Friday, 25 May 2007

The Slow-Burning Issue

DURING his scheduled visit to Tirana on June 10, US President George W Bush may voice support for a Nato invitation to Albania, Croatia and The Former Yugoslav Republic of Macedonia to join the alliance as early as next year. 

Their candidacies would have to receive unanimous approval by the existing 26 members, which include Greece. That makes Nato's sixth expansion a potentially problematic one. Greece does not recognise the last of the three candidates with its constitutional name, Republic of Macedonia, while other Nato members - the US, Turkey and Britain - do. 

The subject came to the fore in the Greek media last week because it was (erroneously) suspected that the name issue would have to be settled for Fyrom, as the former Yugoslav republic is inelegantly known, to enter Nato. Greece fears it may come under renewed pressure to accept Fyrom as the Republic of Macedonia, to which public opinion in Greece is overwhelmingly opposed.

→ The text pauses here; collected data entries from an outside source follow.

Simulation summary

compound  space group  theory  result
WFe5  P4/mmm  DFT (r2SCAN)  magnetic moment on the tungsten atom -0.35 μ_B
rhombohedral YSc3Fe8  #160  DFT (r2SCAN)  magnetic moment on the yttrium atom -0.52 μ_B
rhombohedral PaHI2  #160  r2SCAN+rVV10  magnetic moment on the protactinium atom 1.19 μ_B
trigonal EuSnSbO6  #149  DFT (r2SCAN)  magnetic moment on the europium atom 5.97 μ_B
BaZnAm2O5  I4/mcm  DFT (r2SCAN)  magnetic moment on the americium atom 5.35 μ_B
LiMnF4·H2O  Pnma  r2SCAN+U  magnetic moment on the manganese atom 3.29 μ_B
orthorhombic cerium diantimonide (CeSb2)  #64  r2SCAN+rVV10  magnetic moment on the cerium atom 0.88 μ_B
trigonal CaPt2O6  #162  DFT (r2SCAN)  magnetic moment on the platinum atom 0.31 μ_B; magnetic moment on the oxygen atom 0.19 μ_B
monoclinic NiRh  #12  DFT (r2SCAN)  magnetic moment on the nickel atom 0.98 μ_B; magnetic moment on the rhodium atom 0.78 μ_B
Cs2PdAuO4  Amm2  DFT (r2SCAN)  magnetic moment on the palladium atom 0.33 μ_B; magnetic moment on the gold atom 0.06 μ_B
CrPt12Sn3  P4/mmm  DFT (r2SCAN)  magnetic moment on the chromium atom 3.21 μ_B
orthorhombic La3CoSn2  #62  DFT (r2SCAN)  magnetic moment on the cobalt atom 1.57 μ_B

Greece has not so far threatened a veto in Nato nor, it seems, will it have to. The republic is currently entered in Nato's Membership Action Plan (an antechamber to membership) as Fyrom, with an asterisk footnoting Turkey's recognition of its constitutional name. The same system has allowed the republic to conduct its business in the United Nations since 1993, pending a final resolution. In theory, Fyrom could become a full Nato member with its temporary name.

In fact, as many as two-thirds of the world's countries may have already recognised Fyrom as the Republic of Macedonia in the absence of an agreement between Athens and Skopje. Greece continues to have an unobstructed relationship with them and is the biggest foreign investor in Fyrom. So it would appear that the status quo is a good enough non-solution for Greece, Fyrom and everybody else.

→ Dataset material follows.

First-principles data

r2SCAN gives a nearest-neighbor C_Ga–Cd_Ga pair in gallium mononitride a complex binding energy ((C_Ga–Cd_Ga)• from C_Ga• + Cd_Ga×, positive if bound) of 1.24 eV and a complex binding energy ((C_Ga–Cd_Ga)× from C_Ga• + Cd_Ga′, positive if bound) of 1.07 eV. DD-RSH-CAM predicts that the point defect Ba_Si in alpha-trisilicon tetranitride [P31c, trigonal] (site 6c at 0.08 0.51 0) has a 300 K emission peak width (FWHM) for capture of a CBM electron by the -1 charge state of 0.75 eV. r2SCAN predicts that a β-magnesium molybdate(1 1 0) slab (top layer O, then O and Mg) has a calculated Eg(surface) of 4.11 eV. r²SCAN+rVV10 gives the nickel manganese selenide Ni₂MnSe₃ [P2₁/m, monoclinic] an energy cost of exfoliation per unit area (ΔE_exf) of 24.1 meV Å⁻², an exfoliation energy E_exf of 76 meV atom⁻¹, a monolayer density of states at the Fermi level of 0.58 per eV per atom, a work function W of the 2D sheet of 5.11 eV and a net magnetisation M of the isolated layer of 1.43 μB per formula unit. HSE06 gives the point defect C_N in ordered In₀.₁₂₅Al₀.₈₇₅N [Cm, monoclinic] (site 2a at 0.28 0 0.67) a zero-phonon line (ZPL) for electron capture at q = 0 of 2.96 eV, a lattice reorganization energy λ (e⁻ capture, initial q = 0) of 0.74 eV, an average phonon energy for electron capture in charge state 0 of 76 meV, a lower bound to the Huang-Rhys S factor for electron capture at a centre in charge state 0 of 9.8, a classical barrier height Eb for radiationless electron capture at defect charge 0 of 1.67 eV and an emission peak energy for radiative electron capture in charge state 0 of 2.22 eV. HSE06 predicts that the point defect Li_Cd in CaAl2Si2-type BaCd₂As₂ has a charge-state transition level (0/-1) referenced to the VBM of 0.01 eV and a charge-state transition level (0/-1) under the CBM of 0.97 eV. r2SCAN gives the (010) surface of Hf2(AsO4)2(SO4) [Cc] (ending in half a plane of Hf over O, 3 O, 2 O, 2 O, AsS, 3 O and O, from the bulk band edges) an EA of 2.79 eV. r2SCAN predicts that the neutral point defect V_Nb in niobium selenide Nb₅Se₄ [I4/m, tetragonal] (site 8h at 0.3 0.37 0, Nb-rich) has a formation energy E_f of 0.05 eV. r2SCAN gives a nearest-neighbor Si_B–V_B pair in zinc-blende boron nitride a complex binding energy ((Si_B–V_B)• from Si_B• + V_B×, positive if bound) of 0.30 eV, a complex binding energy ((Si_B–V_B)× from Si_B• + V_B′, positive if bound) of 1.37 eV and a complex binding energy ((Si_B–V_B)′ from Si_B• + V_B′′, positive if bound) of 2.08 eV. r²SCAN with HSE06 band edges predicts that the point defect Ga_Si in iridium silicide Ir₃Si₅ [P2₁/c, monoclinic] (site 4e at 0.45 0.22 0.31, in the growth that favours it most) has a midgap formation energy of -0.16 eV. r2SCAN gives the (102) surface of TlCu6S4 [I4/mmm] (ending in half a plane of Cu over S) an E_vac − EF of 4.85 eV. r²SCAN with HSE06 band edges gives the point defect V_F in strontium tin fluoride SrSnF₆ [Fm3̄m, cubic] a zero-phonon line energy E_ZPL for capture of a hole by the defect with charge 0 of 5.16 eV, a relaxation energy for hole capture in charge state 0 of 2.28 eV, an average phonon energy for hole capture in charge state 0 of 45 meV, a lower bound on the Huang–Rhys factor S for hole capture in charge state 0 of 50.9, a classical hole capture barrier (q = 0) of 0.91 eV and a photoluminescence peak energy for radiative recombination of a valence-band hole with the defect in charge state 0 of 2.88 eV.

Unfortunately, that is not the case. When rivals follow separate versions of reality, they become emboldened in their own version of it. Sooner or later opposed views threaten armed conflict, because entire populations - not just overzealous generals - find themselves without any common understanding. As soon as a shift in the balance of power allows, one will impose itself on the other.

The Greeks rightly fear a growing irredentism in a 'Republic of Macedonia', which implies a claim to all of geographic Macedonia, most of which lies in Greece. It also rightly objects to the ethnic invention that must follow the political one, claiming descent from Alexander the Great, whose palaces were unearthed in Greek Macedonia.

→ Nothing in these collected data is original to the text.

DFT results

δ-NbN, at 7.5 GPa / optB88-vdW (remark: doubtful) / density of states within about 0.2 eV of the Fermi level 0.454 states/eV per atom
rock-salt HfN [Fm-3m] / GGA-PBEsol / lattice constant a 4.490 Å / density 14.12 g/cm³ / mean distance to the nearest neighbour 2.245 Å / shortest distance from Hf to another atom 2.245 Å [lab value: a = 4.5 Å (NaCl type), density 13.84 g/cm³ (fcc, theoretical density)]
SnSSe [Cm], -1% uniaxial strain along [010] / PBE+D3(BJ) / electron effective mass 0.34 m_e
MoSTe, two-dimensional structure, on the lattice of HfSTe / GGA-PBE (remark: doubtful) / density of states within about 0.2 eV of the Fermi level 0.656 states/eV per atom / spin polarisation near the Fermi level 53.62 % / largest spin moment on one atom 1.690 μB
Simulation summary

Within SCAN+rVV10, CdZn₂O₃ in Cmc2₁ is found to have an electron band mass of 0.12 m0. Within TASK, Ta₄Pt₄AlIn₃ in P4̄3m is found to have an electron band mass of 0.26 m0. BaSr3Zr2S4Te4 in Amm2 was studied in r2SCAN (remark: doubtful: the gap is so narrow that the bands may be inverted), where its electron band mass equals 0.28 m0. Within optB86b-vdW, Ga₄BP₅ in R3m is found to have an electron band mass of 0.24 m0. Within HSE06+D3(BJ), ScOBr in Pmmn (remark: doubtful) is found to have an electron band mass of 1.54 m0. CsKH2Br4 in I422 was studied in HSE12s, where its electron band mass equals 0.38 m0. Sn₃ZnO₄ in Pm was studied in rVV10, where its electron band mass equals 0.36 m0. Within r2SCAN, MnAs₂F₁₂ in P1̄ is found to have an electron band mass of 0.81 m0. Al₃GaSb₂As₂ in Amm2 was studied in mTASK, where its electron band mass equals 0.18 m0. NaBaAgSnSe₄ in I4̄ was studied in PBEsol, where its electron band mass equals 0.21 m0. Within r2SCAN+SOC, HgIn2PbCl4 in C2/m (remark: doubtful) is found to have an electron band mass of 0.46 m0. RbNaCdO₂ in C2/c was studied in HSE12s, where its electron band mass equals 0.36 m0.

But Fyrom also rightly fears breakup if it fails to find a national identity. Its Albanian population, which has an ethnic identity, has already carved out autonomy for itself in the northwest. Deprived of the epithet 'Macedonian', it is doubtful that two-thirds of the country would really know what else to call themselves.
The Macedonia question has been fraught with missed opportunities for a settlement since December 1991, when a disastrous European Union decision - engineered by Germany and supported by the US - to recognise the republics of Croatia and Slovenia triggered the breakup of Yugoslavia.

By a hair's breadth, Fyrom was spared ethnic war of the kind that engulfed Bosnia-Herzegovina, but it immediately appeared on the world stage touting itself as the Republic of Macedonia, sparking the ire of Greeks.

Greek nationalism was a match for Macedonian. In 1992 the Greeks made it impossible for the government in Athens to reach a compromise with Skopje using any composite of the M-word. Proposals included Dardania and Peonia, after ancient tribes that had inhabited Fyrom in antiquity, and even Vardarslavia, after the river Vardar that crosses Fyrom. On the more sober soil of the European Commission, Greece's foreign minister, Antonis Samaras, rejected a proposal of 'New Macedonia'.

Privately, Greece agreed to 'New Macedonia' the following year in back room negotiations on how to admit Fyrom to the United Nations. But as soon as the news was leaked in Athens, Prime Minister Constantine Mitsotakis was threatened by members of his own party with a vote of no confidence.

Now the issue has moved on from bilateral recognitions, which Greece has failed to prevent, to recognition in international bodies. It is in Nato that the next battle will be fought.

Today, either New Macedonia or Slav Macedonia - particularly if they are Latinised in their Slavic pronunciation, Novamacedonia and Slavomacedonia - constitute proposals to which Greece could officially agree. They would still run against public opinion, but they would not be politically ruinous.

But now it is Skopje that is playing for time. In 1992 it was internationally unrecognised, trying to stay out of a Yugoslav civil war and internally unstable. Today it is a UN member, a candidate for Nato and, more academically, the European Union. It has learned to play the card of its internal instability as a negotiating strength with nervous Europeans, who would rather provide Greece with another foreign policy problem than the entire European Union with another Balkan conflict. Fyrom has no reason to hurry, and neither has anyone else.

The conventional path for the international community will be to allow Greece and Fyrom to make all the diplomatic progress they can internationally, but essentially to ignore the substance of their problem. Greeks have fought politics with history before - in seeking the centenary Olympics - and lost. They are unlikely to do better with the same strategy now.